My Twitter feed and text messages went crazy the other night, early in the morning of December 28. For the first time in a number of years, an earthquake was felt widely in the Modesto area as a series of magnitude 5+ quakes struck an isolated region between Hawthorne, Nevada, and the ghost town of Bodie in eastern California. The first two quakes, both measuring 5.7 on the magnitude scale struck within four minutes of each other. A magnitude 5.5 event followed about an hour later. More than a hundred aftershocks, ranging as high as magnitude 4, have taken place in the last few days.
The quakes caused only minor damage, mainly to older buildings in Bodie, and I have heard no reports of any injuries. But dozens of my students and colleagues felt the quake in areas ranging from Fresno , the Bay Area, and Sacramento. I was far away, in central Oregon, and it took me several days before I could get home and check our seismometer at Modesto Junior College. To my relief, there had been no power outages, and the unit was functioning just fine. It clearly caught the three magnitude 5 events, and one can see the magnitude 4.0 nearly hidden by the waves of the first event.

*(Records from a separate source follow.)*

Within SCAN, LaYSc2O6 [Pm] (pressure: 3 GPa) (remark: doubtful) is found to have a hole effective mass (harmonic mean over directions) of 2.295 m_0.
HfTi3CN [Amm2] (uniaxially strained by -3% along [100]) was studied in DFT-PBEsol, where its computed band-gap energy equals 0.0 eV.
Ni2Ag3Cu2Ga [Pmmm] (-2% (001) biaxial strain) was studied in vdW-DF-cx, where its density of states at the Fermi level equals 0.301 states/eV per atom.
Al2BN3 [P63mc] (pressure: 4 GPa) was studied in PET-MAD-S 1.6 (machine-learned potential), where its volume per atom equals 9 Å³ per atom.
Within DFT (LDA), HgMg3S2Se2 [P3m1] is found to have a volume per atom of 25 Å³ per atom.
Within rigid-ion Morse (force field), BaSrTi2O6 [Pm] (+2.4% biaxial strain in the (001) plane) (remark: doubtful) is found to have a strain energy per atom of 9.665 meV/atom and a mean in-plane normal stress in the tension-positive convention of 4.984 GPa.
Within PET-OMat-S (machine-learned potential), AlFeCo2 [P4/mmm] is found to have a bulk modulus K of 182 GPa.
YLuF6 [P2/m] was studied in PET-MAD-S 1.6 (machine-learned potential), where its E_form equals -4.4 eV/atom.
Experimentally, CdGeAs2 (I-42d) has a shear modulus of 28 GPa, a Young's modulus of 76 GPa, a Poisson's ratio of 0.32 and a longitudinal speed of sound of 3.78 km/s. cadmium germanium arsenide (CdGeAs2) [Aem2] was studied in PET-OMAD-S (machine-learned potential), where its VRH shear modulus G equals 23.54 GPa, its VRH Young's modulus equals 62.03 GPa, its frequency of the highest optical mode at Γ in the computed cell equals 268.9 cm⁻¹, its energy relative to the I-42d ordering equals 27.30 meV/atom, its ν_H equals 0.318 and its longitudinal sound velocity v_l (polycrystalline) equals 3.993 km s⁻¹.
Within DFT (LDA), InAlB2As4 [R3m] is found to have a DOS within ~0.2 eV of E_F of 0.062 states/eV per atom.
cubic SrHfO3 [Pm-3m] was studied in DFT-PBEsol, where its bulk modulus K equals 174 GPa.
Within DFT-PBEsol, ordered Sn0.25Si0.25Ge0.5 [P63mc] (+0.8% (0001) biaxial strain) is found to have a unit cell dimension a of 4.156 angstrom, a cell parameter along the c axis of 13.51 angstrom, a density ρ of 4.799 g/cc, a mean nearest-neighbour distance of 2.487 angstrom, a minimum first-shell distance around Ge of 2.430 angstrom and a longest Ge bond length in the first coordination shell of 2.637 angstrom.
In the lab, unstrained ZrSiO4 (amorphous) shows a band gap of 6.0 eV. zirconium orthosilicate (ZrSiO4) [P4/nbm] (+3% shear, axes [100] and [001]) was studied in HSE06@PBE, where its computed band-gap energy equals 5.5 eV.
Within DFT-PBEsol, ordered Mg0.25Zn0.75O [P3m1] ((11-20) plane strained biaxially by +2.4%, remaining dimensions unchanged) (remark: without LO-TO splitting) is found to have a highest Γ-point phonon frequency of 553 cm⁻¹.
Within GFN1-xTB (tight binding), GeSi5 [P3m1] is found to have a VRH shear modulus G of 44.38 GPa, a VRH Young's modulus of 113.0 GPa, a C11 of 149.2 GPa, a C12 of 53.86 GPa, a C13 of 46.13 GPa and a C33 of 156.5 GPa.
NBT (NaBiTi2O6) [R3] (uniaxially strained by +0.8% along [0001]) was studied in DFT (r2SCAN), where its volume per atom equals 12 Å³ per atom.
Within RPBE, InGa2AlO6 [Cm] is found to have a hole effective mass (harmonic mean over directions) of 3.087 m_0.
Ba3AlAs3 [Cmce] was studied in DFT-PBE, where its effective mass of electrons equals 0.62 m_0.
Within DFT-PBEsol, ordered Ga0.75Al0.25N [Cm] (uniaxially strained by -3% along [001]) is found to have a hole effective mass (harmonic mean over directions) of 0.528 m_0, a strain energy per atom of 9.367 meV/atom and an applied uniaxial stress (σ > 0 for tension) of -8.781 GPa.
Within PET-MAD-S 1.6 (machine-learned potential), Ge2Si3C3Sn2 [P3m1] (remark: doubtful: it includes the strain energy of another functional's geometry) is found to have an E_form of 0.4 eV/atom.
Within DFT (r2SCAN), rock-salt hafnium mononitride (remark: without LO-TO splitting) is found to have a highest Γ-point phonon frequency of 500 cm⁻¹.
Within DFT-PBE, wurtzite HgS [P63mc] (-3.6% uniaxial strain along [11-20]) is found to have a strain energy per atom of 4.813 meV/atom and an applied uniaxial stress (σ > 0 for tension) of -1.556 GPa.
BaPbTiO4 [I4mm] was studied in DFT-PBEsol, where its lowest zone-centre optic mode frequency (negative when imaginary) equals -104.5 cm⁻¹, its average high-frequency dielectric constant equals 6.608, its long-wavelength index of refraction (isotropic average) equals 2.571 and its n_e − n_o equals -0.135.
Hf2Sn2S7Se [Cm] was studied in SevenNet-l3i5 (machine-learned potential), where its bulk modulus K equals 36 GPa.
Within DFT (r2SCAN), Pb2ZrTiO6 [I4mm] (remark: doubtful: it relaxed to a cell whose proportions differ from the given one's by over 8%) is found to have a volume per atom of 13 Å³ per atom.
Within hybrid DFT (HSE06), In3GaTeSe3 [P3m1] (+2.4% (0001) biaxial strain) (remark: doubtful: the gap is so narrow that the bands may be crossed or inverted) is found to have a computed band-gap energy of 0.1 eV.
Within SevenNet-0 (machine-learned potential), rosiaite-type NiSb2O6 [P-31m] is found to have a volume per atom of 12 Å³ per atom.
Within WC, elpasolite cesium lithium yttrium chloride (remark: without LO-TO splitting) is found to have a highest Γ-point phonon frequency of 285 cm⁻¹.
Within PBE+D3(BJ), CuScCl2Br2 [Cm] is found to have a ⟨d_NN⟩ (Sc site, 6-fold coordination) of 2.583 angstrom.
MnFePtNi [Pmm2] (-1.5% (001) biaxial strain) was studied in DFT-PBEsol, where its DOS within ~0.4 eV of E_F equals 0.987 states/eV per atom and its highest spin magnetic moment among all atomic sites equals 3.389 μ_B.
Within DFT-PBE, CdHgZn2Te4 [Cm] (uniaxially strained by +2% along [010]) is found to have a longest Cd bond length in the first coordination shell of 2.855 angstrom and an average lateral strain of -0.589 %.
ordered RuGe0.5Si0.5 [P21] was studied in PET-OMat-S (machine-learned potential), where its volume per atom equals 14 Å³ per atom.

There is nothing fancy about the seismometer; it's really a teaching tool, and not part of any networks. It does a good job of catching major events worldwide, and most 4+ events in the California/Nevada region. There is a display monitor outside my lab (the unit is inside the storage area on the third floor of the Science Community Center), and visitors can get a reaction on the monitor by jumping up and down outside the window. The computer application allows me to isolate any recorded events and analyze them. The records can be stretched out to help distinguish different wave arrivals.
Above is the arrival of the first two events, still somewhat compressed to fit them on one page. It is clear that they were very close in magnitude. The third event, shown below, has been stretched out a bit to emphasize the individual waves (notice the minutes scale across the bottom to compare the two pictures).
The swarm took place in a complicated region east of the Sierra Nevada where numerous fault lines accommodate the motion of the Sierra Nevada block to the northwest. Strike-slip faults (both left and right lateral) are part of the structural framework. The Sierra Nevada is a solid mass of rock considered by some to be a microplate between the Pacific and North American plates. The area of the swarm is part of the broken up crust that formed in the wake of the northwest movement of the Sierra block. Swarms have occurred in this area in the past, including one in 2011 (the largest event in that one was a magnitude 4.4).